◆ **Assigned task**
After locating the line that contains "the aqueous cleavage of the Si-N bond of Si(OH)2-NH" in the data below, set down exactly that line and each one after it through the line that contains "aqueous cleavage of the Si-C", and nothing more.

◆ **Data in this exercise**
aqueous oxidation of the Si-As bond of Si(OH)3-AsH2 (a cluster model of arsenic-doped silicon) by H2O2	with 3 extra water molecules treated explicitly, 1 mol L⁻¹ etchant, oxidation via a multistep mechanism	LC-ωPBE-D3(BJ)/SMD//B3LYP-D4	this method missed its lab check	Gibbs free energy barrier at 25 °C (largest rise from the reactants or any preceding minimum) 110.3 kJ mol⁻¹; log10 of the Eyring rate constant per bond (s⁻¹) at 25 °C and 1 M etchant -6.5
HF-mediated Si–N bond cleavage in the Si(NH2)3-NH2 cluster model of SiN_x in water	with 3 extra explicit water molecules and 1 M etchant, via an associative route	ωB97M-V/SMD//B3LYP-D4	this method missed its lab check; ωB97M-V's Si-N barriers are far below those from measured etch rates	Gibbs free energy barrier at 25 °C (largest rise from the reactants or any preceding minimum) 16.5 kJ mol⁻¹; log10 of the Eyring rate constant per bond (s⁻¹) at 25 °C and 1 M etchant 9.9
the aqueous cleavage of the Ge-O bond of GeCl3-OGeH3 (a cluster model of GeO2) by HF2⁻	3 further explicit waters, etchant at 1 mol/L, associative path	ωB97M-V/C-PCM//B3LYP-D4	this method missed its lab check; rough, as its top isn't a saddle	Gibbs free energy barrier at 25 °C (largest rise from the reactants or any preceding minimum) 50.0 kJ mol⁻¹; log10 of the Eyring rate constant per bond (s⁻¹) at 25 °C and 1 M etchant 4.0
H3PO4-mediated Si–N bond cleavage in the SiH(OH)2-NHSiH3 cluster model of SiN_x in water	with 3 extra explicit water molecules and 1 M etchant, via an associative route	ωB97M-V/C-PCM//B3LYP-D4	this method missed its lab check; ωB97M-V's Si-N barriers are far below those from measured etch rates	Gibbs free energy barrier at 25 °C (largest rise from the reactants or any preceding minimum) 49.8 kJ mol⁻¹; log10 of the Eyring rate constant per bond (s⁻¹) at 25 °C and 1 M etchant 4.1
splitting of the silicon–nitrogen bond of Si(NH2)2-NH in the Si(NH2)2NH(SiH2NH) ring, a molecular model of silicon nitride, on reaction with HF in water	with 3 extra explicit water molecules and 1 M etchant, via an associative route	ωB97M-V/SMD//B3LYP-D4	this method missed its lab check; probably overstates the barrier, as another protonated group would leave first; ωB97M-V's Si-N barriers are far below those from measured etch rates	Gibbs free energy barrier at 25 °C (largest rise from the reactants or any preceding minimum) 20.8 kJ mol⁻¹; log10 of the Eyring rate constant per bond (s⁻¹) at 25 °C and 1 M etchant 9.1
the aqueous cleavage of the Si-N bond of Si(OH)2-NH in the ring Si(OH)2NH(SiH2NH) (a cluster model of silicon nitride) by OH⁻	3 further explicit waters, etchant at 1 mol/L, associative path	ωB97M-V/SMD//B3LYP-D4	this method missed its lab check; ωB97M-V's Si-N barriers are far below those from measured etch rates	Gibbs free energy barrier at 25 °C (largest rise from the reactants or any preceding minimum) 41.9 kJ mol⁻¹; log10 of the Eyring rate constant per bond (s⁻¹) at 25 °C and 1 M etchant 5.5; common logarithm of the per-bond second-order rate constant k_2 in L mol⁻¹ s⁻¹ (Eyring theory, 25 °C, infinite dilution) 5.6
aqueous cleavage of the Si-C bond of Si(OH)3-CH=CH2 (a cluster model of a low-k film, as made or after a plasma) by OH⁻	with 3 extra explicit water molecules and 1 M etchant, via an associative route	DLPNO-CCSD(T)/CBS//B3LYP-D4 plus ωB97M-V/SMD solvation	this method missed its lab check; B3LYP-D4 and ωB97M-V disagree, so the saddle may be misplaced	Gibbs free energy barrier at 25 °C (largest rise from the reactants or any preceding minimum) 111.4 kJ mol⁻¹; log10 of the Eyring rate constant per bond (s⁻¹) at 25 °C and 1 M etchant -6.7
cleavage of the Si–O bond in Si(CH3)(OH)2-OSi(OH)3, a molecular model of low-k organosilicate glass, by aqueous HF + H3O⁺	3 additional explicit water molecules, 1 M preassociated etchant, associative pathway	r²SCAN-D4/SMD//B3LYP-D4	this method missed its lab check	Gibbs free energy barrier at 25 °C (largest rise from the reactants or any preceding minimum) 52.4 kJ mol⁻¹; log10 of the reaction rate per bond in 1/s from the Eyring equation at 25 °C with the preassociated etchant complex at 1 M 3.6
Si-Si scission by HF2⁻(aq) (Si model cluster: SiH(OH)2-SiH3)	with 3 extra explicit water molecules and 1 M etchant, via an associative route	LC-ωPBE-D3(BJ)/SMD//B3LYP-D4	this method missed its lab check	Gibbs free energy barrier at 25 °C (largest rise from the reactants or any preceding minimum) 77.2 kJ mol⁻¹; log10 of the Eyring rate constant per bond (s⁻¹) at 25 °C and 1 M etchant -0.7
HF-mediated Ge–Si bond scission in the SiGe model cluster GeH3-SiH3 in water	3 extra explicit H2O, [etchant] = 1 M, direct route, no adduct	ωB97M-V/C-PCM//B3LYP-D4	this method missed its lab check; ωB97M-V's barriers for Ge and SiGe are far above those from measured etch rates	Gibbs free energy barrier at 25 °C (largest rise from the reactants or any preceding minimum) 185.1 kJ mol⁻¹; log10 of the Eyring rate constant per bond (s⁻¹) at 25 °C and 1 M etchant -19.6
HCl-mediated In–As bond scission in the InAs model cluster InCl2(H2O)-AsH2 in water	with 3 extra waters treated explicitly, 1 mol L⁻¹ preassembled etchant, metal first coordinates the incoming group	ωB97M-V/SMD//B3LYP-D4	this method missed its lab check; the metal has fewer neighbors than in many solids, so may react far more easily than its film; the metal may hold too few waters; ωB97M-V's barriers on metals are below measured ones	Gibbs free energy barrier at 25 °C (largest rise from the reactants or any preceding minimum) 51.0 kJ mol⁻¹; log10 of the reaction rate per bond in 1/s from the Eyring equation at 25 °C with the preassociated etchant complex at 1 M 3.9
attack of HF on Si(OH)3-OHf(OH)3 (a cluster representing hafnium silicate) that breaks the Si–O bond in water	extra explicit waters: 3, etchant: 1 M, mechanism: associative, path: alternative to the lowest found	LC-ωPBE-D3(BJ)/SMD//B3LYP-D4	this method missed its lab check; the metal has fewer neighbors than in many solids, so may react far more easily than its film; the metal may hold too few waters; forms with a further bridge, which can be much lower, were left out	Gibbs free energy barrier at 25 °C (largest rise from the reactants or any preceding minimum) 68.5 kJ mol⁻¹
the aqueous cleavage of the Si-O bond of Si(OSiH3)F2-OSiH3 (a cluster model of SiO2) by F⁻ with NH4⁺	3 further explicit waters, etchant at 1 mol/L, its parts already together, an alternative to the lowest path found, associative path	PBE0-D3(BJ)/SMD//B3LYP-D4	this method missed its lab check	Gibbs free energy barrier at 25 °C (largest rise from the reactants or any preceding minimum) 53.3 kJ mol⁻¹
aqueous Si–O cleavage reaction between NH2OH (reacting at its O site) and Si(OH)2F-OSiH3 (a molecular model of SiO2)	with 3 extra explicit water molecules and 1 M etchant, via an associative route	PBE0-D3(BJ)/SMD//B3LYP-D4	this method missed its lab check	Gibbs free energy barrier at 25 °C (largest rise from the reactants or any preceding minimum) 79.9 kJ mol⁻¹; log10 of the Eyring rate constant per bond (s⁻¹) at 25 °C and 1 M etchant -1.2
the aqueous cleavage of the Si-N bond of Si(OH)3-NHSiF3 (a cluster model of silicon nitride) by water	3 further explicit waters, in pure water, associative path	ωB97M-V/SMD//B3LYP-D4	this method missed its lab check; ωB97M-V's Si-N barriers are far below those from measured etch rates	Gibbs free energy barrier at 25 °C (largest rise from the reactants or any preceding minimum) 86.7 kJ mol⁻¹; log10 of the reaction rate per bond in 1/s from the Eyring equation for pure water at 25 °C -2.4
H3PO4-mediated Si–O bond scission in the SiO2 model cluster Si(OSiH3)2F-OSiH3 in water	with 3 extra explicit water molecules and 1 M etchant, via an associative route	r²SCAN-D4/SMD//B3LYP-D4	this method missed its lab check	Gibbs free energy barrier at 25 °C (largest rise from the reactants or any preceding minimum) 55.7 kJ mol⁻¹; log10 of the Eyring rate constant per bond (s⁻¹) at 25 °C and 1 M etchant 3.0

...

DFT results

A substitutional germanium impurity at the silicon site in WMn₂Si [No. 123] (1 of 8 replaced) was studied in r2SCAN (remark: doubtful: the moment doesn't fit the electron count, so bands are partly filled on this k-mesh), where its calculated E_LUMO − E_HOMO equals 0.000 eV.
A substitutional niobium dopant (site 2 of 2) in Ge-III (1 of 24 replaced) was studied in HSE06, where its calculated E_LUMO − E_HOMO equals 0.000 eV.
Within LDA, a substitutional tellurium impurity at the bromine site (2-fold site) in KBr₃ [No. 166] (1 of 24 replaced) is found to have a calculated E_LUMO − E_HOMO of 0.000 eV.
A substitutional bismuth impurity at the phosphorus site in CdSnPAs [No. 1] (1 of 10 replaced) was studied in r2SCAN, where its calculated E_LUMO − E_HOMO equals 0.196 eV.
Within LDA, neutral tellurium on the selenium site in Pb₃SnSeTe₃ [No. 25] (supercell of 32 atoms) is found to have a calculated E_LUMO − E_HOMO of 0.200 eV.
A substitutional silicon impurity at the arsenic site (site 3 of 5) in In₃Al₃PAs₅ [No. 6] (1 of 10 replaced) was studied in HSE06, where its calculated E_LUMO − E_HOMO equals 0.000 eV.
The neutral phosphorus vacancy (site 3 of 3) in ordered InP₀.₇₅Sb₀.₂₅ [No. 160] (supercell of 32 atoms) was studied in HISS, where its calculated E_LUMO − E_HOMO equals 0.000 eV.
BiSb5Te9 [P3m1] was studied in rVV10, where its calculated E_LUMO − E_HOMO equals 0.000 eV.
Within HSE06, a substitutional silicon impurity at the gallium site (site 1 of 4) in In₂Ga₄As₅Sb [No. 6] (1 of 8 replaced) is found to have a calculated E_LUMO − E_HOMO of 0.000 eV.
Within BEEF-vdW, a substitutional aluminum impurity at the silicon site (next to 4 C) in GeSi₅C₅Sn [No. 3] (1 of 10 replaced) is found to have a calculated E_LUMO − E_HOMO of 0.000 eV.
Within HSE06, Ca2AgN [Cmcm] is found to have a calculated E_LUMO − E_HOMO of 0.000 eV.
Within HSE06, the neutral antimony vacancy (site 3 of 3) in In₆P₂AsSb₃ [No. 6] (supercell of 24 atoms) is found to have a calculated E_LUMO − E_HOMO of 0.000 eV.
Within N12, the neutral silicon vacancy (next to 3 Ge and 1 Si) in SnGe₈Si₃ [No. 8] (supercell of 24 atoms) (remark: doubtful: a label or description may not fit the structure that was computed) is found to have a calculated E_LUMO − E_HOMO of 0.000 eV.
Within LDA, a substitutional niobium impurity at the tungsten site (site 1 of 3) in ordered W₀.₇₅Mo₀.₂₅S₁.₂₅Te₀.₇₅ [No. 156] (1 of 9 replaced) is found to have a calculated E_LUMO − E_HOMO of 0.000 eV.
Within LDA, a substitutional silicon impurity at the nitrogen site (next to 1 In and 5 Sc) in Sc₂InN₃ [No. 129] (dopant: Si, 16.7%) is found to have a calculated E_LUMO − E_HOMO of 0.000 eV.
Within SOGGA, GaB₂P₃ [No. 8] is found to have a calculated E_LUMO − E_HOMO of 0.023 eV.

---

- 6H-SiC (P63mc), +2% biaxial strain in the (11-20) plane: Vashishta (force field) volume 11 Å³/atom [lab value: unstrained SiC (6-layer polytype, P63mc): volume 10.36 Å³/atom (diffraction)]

◆ **Written solution**
the aqueous cleavage of the Si-N bond of Si(OH)2-NH in the ring Si(OH)2NH(SiH2NH) (a cluster model of silicon nitride) by OH⁻	3 further explicit waters, etchant at 1 mol/L, associative path	ωB97M-V/SMD//B3LYP-D4	this method missed its lab check; ωB97M-V's Si-N barriers are far below those from measured etch rates	Gibbs free energy barrier at 25 °C (largest rise from the reactants or any preceding minimum) 41.9 kJ mol⁻¹; log10 of the Eyring rate constant per bond (s⁻¹) at 25 °C and 1 M etchant 5.5; common logarithm of the per-bond second-order rate constant k_2 in L mol⁻¹ s⁻¹ (Eyring theory, 25 °C, infinite dilution) 5.6
aqueous cleavage of the Si-C bond of Si(OH)3-CH=CH2 (a cluster model of a low-k film, as made or after a plasma) by OH⁻	with 3 extra explicit water molecules and 1 M etchant, via an associative route	DLPNO-CCSD(T)/CBS//B3LYP-D4 plus ωB97M-V/SMD solvation	this method missed its lab check; B3LYP-D4 and ωB97M-V disagree, so the saddle may be misplaced	Gibbs free energy barrier at 25 °C (largest rise from the reactants or any preceding minimum) 111.4 kJ mol⁻¹; log10 of the Eyring rate constant per bond (s⁻¹) at 25 °C and 1 M etchant -6.7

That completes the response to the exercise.